LiAngelo Ball says he thanked Donald Trump only because UCLA made him do it

Jeff Eisenberg
LiAngelo Ball and teammates Cody Riley and Jalen Hill originally thanked Trump in the prepared statements they read to reporters last month. (Getty Images)
LiAngelo Ball and teammates Cody Riley and Jalen Hill originally thanked Trump in the prepared statements they read to reporters last month. (Getty Images)

LiAngelo Ball apparently wasn’t very sincere when he thanked President Donald Trump for helping him get permission to return home after his shoplifting arrest in China.

The former UCLA guard told a New York radio show on Wednesday morning that school officials instructed him to include a thank you to Trump in the prepared statement that he read to reporters last month the morning after he returned to Los Angeles.

“My school wanted to hear it,” LiAngelo told 105.1 FM’s “The Breakfast Club.” “Before I went up there, it was like, ‘You’ve got to thank him.’ I just threw him in there real quick right before I gave my speech.

“If they didn’t tell me to do it, it wouldn’t have been in there, to be honest.”

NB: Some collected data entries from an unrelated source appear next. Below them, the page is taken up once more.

DFT results

Compound & Space group & lab value & Theory & Remark & Result \\
\hline
TiZrHf & No. 187 & - & DFT (r2SCAN) & - & absorption cross section per particle volume (C$_{abs}$/V) for a small sphere immersed in water, 400 to 700 nm 12 μm²/μm³; absorption cross section per particle volume (C$_{abs}$/V) for a small sphere immersed in water, 700 to 1350 nm 4.3 μm²/μm³ \\
Al$_3$GaRu$_4$ & No. 47 & - & DFT (r2SCAN) & - & average Bader volume of Ru 20.2 Å3; average Bader volume of Ga 10.9 Å3; average Bader volume of Al 5.0 Å3 \\
AgPO$_2$F$_2$ & No. 15 & - & DFT (r2SCAN) & - & number of electrons in occupied 4d states per Ag atom 9.9; DOS-weighted average of E − E$_{VBM}$ over occupied Ag 4d states -1.56 eV; number of electrons in occupied 3p states per P atom 1.0; DOS-weighted average of E − E$_{VBM}$ over occupied P 3p states -6.99 eV; number of electrons in occupied 2p states per O atom 5.0; DOS-weighted average of E − E$_{VBM}$ over occupied O 2p states -4.27 eV \\
LaYAuSi3 & Fmmm & - & DFT (r2SCAN) & - & shear modulus G 64.5 GPa; modulus of elasticity 160 GPa; Poisson's ratio ν 0.24; crystal density 6.65 g/cm3; bulk modulus B 99.6 GPa; universal elastic anisotropy (A$_U$) 0.20 \\
UBi$_2$Rb$_3$Se$_6$ & No. 12 & - & hybrid DFT (HSE06) & - & calculated min. direct gap 1.17 eV \\
AlInP$_2$Se$_8$ & No. 16 & - & r2SCAN+rVV10 & - & mean atomic volume 29.9 Å³ per atom \\
GaCuKF$_6$ & No. 14 & - & DFT (r2SCAN) & - & net spin moment 0.00 μB per atom \\
pyrargyrite silver thioantimonite & No. 161 & refractive index 3.1 (pyrargyrite, at 589 nm), size of the birefringence 0.203 (pyrargyrite, at 589 nm) & r2SCAN+rVV10 shifted to the HSE06 gap & - & zero-frequency electronic refractive index 2.87; clamped-ion dielectric permittivity ε(∞) 8.22; n(589 nm) 3.27; birefringence in the long-wavelength limit 0.116; optical anisotropy Δn (589 nm) 0.213; direct optical absorption onset E$_{onset}$ at 1 μm⁻¹ 2.40 eV \\
PaY$_2$K$_3$S$_6$ & No. 12 & - & r2SCAN+rVV10 & - & DOS at the Fermi level (SOC included) 0.52 per eV per atom \\
Ta$_3$SBr$_4$Cl$_3$ & No. 156 & - & r2SCAN+rVV10 & - & mean atomic volume 23.8 Å³ per atom \\
ZrMg$_6$Sc$_2$ & No. 191 & - & DFT (r2SCAN) & - & smallest magnesium–magnesium separation d$_{min}$ 2.90 angstrom; smallest scandium–scandium separation d$_{min}$ 3.14 angstrom; smallest zirconium–zirconium separation d$_{min}$ 3.14 angstrom \\
Nb2Ni2Zn & P4/mbm & - & DFT (r2SCAN) & - & intensity reflection coefficient at 450 nm 60 %; intensity reflection coefficient at 550 nm 57 %; intensity reflection coefficient at 633 nm 58 %; intensity reflection coefficient at 650 nm 57 % \\
C$_{13}$H$_{15}$O$_4$P & No. 4 & - & r2SCAN+rVV10 shifted to the HSE06 gap & - & direct optical absorption onset E$_{onset}$ at 1 μm⁻¹ 3.87 eV; calculated optical absorption onset relative to E$_g$ 0.04 eV; direct optical absorption onset E$_{onset}$ at 10 μm⁻¹ 3.90 eV; optical absorption coefficient for vertical transitions at a wavelength of 589 nm 0.00 per μm; ideal PCE at 0.5 μm absorber thickness (direct transitions only) 0.1 % \\
InLiNa$_2$I$_4$ & No. 63 & - & r2SCAN+rVV10 & - & ΔE$_f$ -1.17 eV/atom \\
BiEr$_2$K$_3$Te$_6$ & No. 12 & - & r2SCAN+rVV10 shifted to the HSE06 gap & - & zero-frequency electronic refractive index 2.70; clamped-ion dielectric permittivity ε(∞) 7.27; n(589 nm) 3.05; birefringence in the long-wavelength limit 0.225; optical anisotropy Δn (589 nm) 0.378; Abbe number (ν$_d$) 5.3 \\
AuPd$_3$Sr$_4$ & No. 25 & - & DFT (r2SCAN) & - & elastic modulus c$_{11}$ 63.0 GPa; elastic modulus c$_{12}$ 34.3 GPa; elastic modulus c$_{13}$ 26.8 GPa; elastic modulus c$_{22}$ 66.5 GPa; elastic modulus c$_{23}$ 36.2 GPa; elastic modulus c$_{33}$ 65.6 GPa \\
C$_{18}$H$_{12}$CuN$_6$S$_4$ & No. 2 & - & r2SCAN+rVV10 & - & shear modulus G 5.4 GPa; modulus of elasticity 14.5 GPa; Poisson's ratio ν 0.34; crystal density 1.66 g/cm3; bulk modulus B 14.5 GPa; universal elastic anisotropy (A$_U$) 3.3 \\
CsCuPuCl6 & C2 & - & r2SCAN+U+rVV10 & - & modulus of the copper nuclear quadrupole coupling e²Qq/h 8.62 MHz; highest Cu NQR frequency 4.44 MHz \\
CsHg & P-1 & - & DFT (r2SCAN) & - & bulk modulus B$_0$ 7 GPa \\
Bi$_2$Rb$_3$SbTe$_6$ & No. 12 & - & r2SCAN+rVV10 & - & energy offset between the first and second valence bands 0.19 eV \\
GaCo & No. 12 & - & DFT (r2SCAN) & - & electronic density of states at the Fermi level N(E$_F$) 0.38 per eV per atom \\
Be$_2$HgBaF$_8$ & No. 12 & - & r2SCAN shifted to the HSE06 gap & - & zero-frequency electronic refractive index 1.48; clamped-ion dielectric permittivity ε(∞) 2.18; n(589 nm) 1.48; birefringence in the long-wavelength limit 0.027; optical anisotropy Δn (589 nm) 0.029; Abbe number (ν$_d$) 75 \\
Ni$_{11}$Sc$_3$Si$_4$ & No. 194 & - & DFT (r2SCAN) & metallic, and in good metals electrons carry most of the heat & Pugh's ratio B/G 2.29; compressional wave velocity 6.48 km/s; transverse speed of sound 3.40 km/s; average speed of sound 3.81 km/s; Debye temperature (Θ$_D$) 490 K; minimum lattice thermal conductivity 1.4 W m-1 K-1 \\
In2USnCl8 & P-1 & - & r2SCAN+rVV10 & - & effective hole mass along a direction 23 degrees from the crystallographic b axis 9.4 m0; effective hole mass along a direction tilted 8° from the c axis 20 m0; hole effective mass m$_h$* at 9° from the (100) normal 37 m0 \\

Whether LiAngelo and his teammates would express gratitude to Trump became a talking point when the President sent out a tweet that read, “Do you think the three UCLA Basketball Players will say thank you President Trump? They were headed for 10 years in jail!” The tweet came hours before UCLA held a news conference where the players publicly apologized for their crime and the school announced all three would be suspended indefinitely.

How big a role Trump played in helping LiAngelo and his teammates avoid jail time has been hotly debated.

The UCLA three had already been released from police custody and were staying in a luxury hotel in Hangzhou by the time Trump urged Chinese President Xi to help resolve the matter quickly during a previously planned diplomatic visit. Chinese legal experts told Yahoo Sports last month that Trump’s intervention likely sped up the legal process, but the fact the players were allowed to stay in the hotel was a sign the case was already being handled administratively and they were unlikely to go to trial or face jail time.

If UCLA pressured LiAngelo and his teammates to thank Trump, it was surely in hopes of preventing an already embarrassing saga from becoming an even bigger spectacle.

The shoplifting incident received global attention and required the intervention of two world leaders to resolve. It severely damaged UCLA’s reputation in a country of great importance to the university and hurt the school’s basketball program by landing three significant players on indefinite suspension.

Of course, UCLA’s attempt to make the story die down failed miserably. Later that week, LiAngelo’s infamously outspoken father goaded Trump into a war of words by downplaying the President’s role in his son’s release.

“If he helped, I would say thank you,” LaVar Ball said in an interview on CNN.

“I would have said thank you if he would have put them on his plane and taken them home. Then I would have said, ‘Thank you, Mr. Trump, for taking my boys out of China and bringing them back to the U.S.’ There’s a lot of room on that plane. I would have said thank you kindly for that.”

LaVar told “The Breakfast Club” on Wednesday that he has since mailed a peace offering to the White House in the form of some Big Baller Brand sneakers.

“Gave him three pairs, let him know how we roll,” LaVar said. “Red, white and blue. Show him we’re patriotic.”